PTSD In School A Cry For Help

 PTSD, oh suck it up princess, you're just faking it, you just want attention, you just want out of class, wonder how many times I heard those damaging words when what I really needed was a hug or an understanding shoulder to cry on. Imagine sitting in a classroom, a snowplow drives by with flashing lights, and suddenly you are seeing your birth mother being beaten, a drug deal gone wrong, your being taken from your home by police and Children's Aid. It is really hard to say what those flashing lights might bring back as memories or just a deep fear that I do not understand but I am terrified and at that moment and just can't cope. A lot of this was brought on by the school calling Children's Aid (CAS) after all it seems they needed an excuse why my brother acted out so much and they needed someone to blame but themselves. The moment I was interviewed I fell apart my promise of a forever home was gone. When you are waiting to be adopted your promise is someday, you will have a forever home and no longer be moved from foster home to foster home. After this I was always afraid I could be taken away, no one at the school understood this. Too bad as it is estimated as many 50 % of kids adopted or in care of CAS will have FASD and more likely suffer from trauma and be misunderstood. Yet there was never any real help for me in elementary school as kids we are left on our own without help, going to high school was such a difference.

The difference now in high school is I have a mental health and addictions worker, student support workers, a safe spot to go to do my work in the resource room, and a whole bunch of people to support me. But more important is that all those resources are there to support my teachers that they understand I am not faking it or a bad kid but a kid who is having trouble coping. To all the supports in high school I say thank you for being there for me, thank you for saying you understand, thank you for being that safe person I can go to talk to and to explain and advocate for myself.  

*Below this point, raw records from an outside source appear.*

| Crystal | Symmetry | Case | Method | Remark | Result |
|---|---|---|---|---|---|
| KCdSbCl$_6$ | P312, no. 149 | - | HSE06 | - | bulk elastic modulus 14 GPa |
| ZnLi$_3$ | Pm$\bar{3}$m, no. 221 | on the lattice of ZnAg3 | PBEsol | - | near-Fermi-level density of states (DOS, window half-width ≈ 0.2 eV) 0.400 states/eV per atom; Fermi velocity averaged over the Fermi surface 7.727 10⁵ m/s |
| Nb$_2$W$_5$ | R$\bar{3}$m, no. 166 | - | HISS | - | near-Fermi-level density of states (DOS, window half-width ≈ 0.2 eV) 0.308 states/eV per atom |
| Y3Au2In | P4/mmm | +2% biaxial strain in the (100) plane, other dimensions held | r2SCAN | - | minimum optical phonon frequency ω$_{min}$ at the Γ point (imaginary modes negative) 37.72 1/cm |
| wurtzite aluminium arsenide | - | -1.2% uniaxial strain along [0001] | PBEsol | - | E$_{strain}$ 1.394 meV per atom; uniaxial tensile stress (negative in compression) -1.601 GPa |
| Cu$_2$Co$_2$PtNi | P4/mmm, no. 123 | - | EAM (force field) | - | minimum optical phonon frequency ω$_{min}$ at the Γ point (imaginary modes negative) 77.05 1/cm |
| Zn$_4$SSe$_2$Te | Pmm2, no. 25 | - | LDA | - | minimum optical phonon frequency ω$_{min}$ at the Γ point (imaginary modes negative) 47.03 1/cm |
| LiYI$_4$ | C2/m, no. 12 | - | HSE06+D3 | - | computed VBM–CBM gap 3.23 eV |
| LaAsO$_4$ (lanthanum orthoarsenate) | I4$_1$/a, no. 88 | - | DD-r2SCANH | - | computed VBM–CBM gap 7.66 eV |
| MnPtCu$_2$ | I4/mmm, no. 139 | - | vdW-DF-cx | doubtful: it includes the strain energy of another functional's geometry | ΔH$_f$ -0.13 eV atom⁻¹ |
| La$_2$Pd$_2$Si | Immm, no. 71 | - | r2SCAN+SOC | doubtful: the average over energy may be far from the value at the Fermi level itself, and can even change the other way | near-Fermi-level density of states (DOS, window half-width ≈ 0.2 eV) 0.378 states/eV per atom |
| Pb$_2$AlNbO$_6$ | Fm$\bar{3}$m, no. 225 | +3.6% shear strain between [001] and [110] | PBEsol0 | - | computed smallest direct gap 4.679 eV |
Computed values

Crystal	Symmetry	Theory	Cell volume per atom [Å3/atom]
Ta₃TiW₂Pt₂	I4mm	DFT-r2SCAN	16.5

Yet to the school board I say WTH, where are those supports for the kids in elementary school, why as kids do we have to suffer in silence or be labeled as having a behavioral problem when inside we are screaming for help. Then the poor teachers, the staff, the principals what real support do they get to help kids like me succeed. You can't blame them if they get tired and worn out or frustrated, but sorry people you are going to have to do better than wiggle toes, zones of regulation, breathing, or threatening to call the police. Really threatening to call the police is really dumb considering my history, you took me from having a hard time coping to being out of control. Something has to change in the education system, not sure what or how, but to those who can get the courage to speak up for themselves go for it, I did and a lot of people finally came forward to help, and thank you to all of you.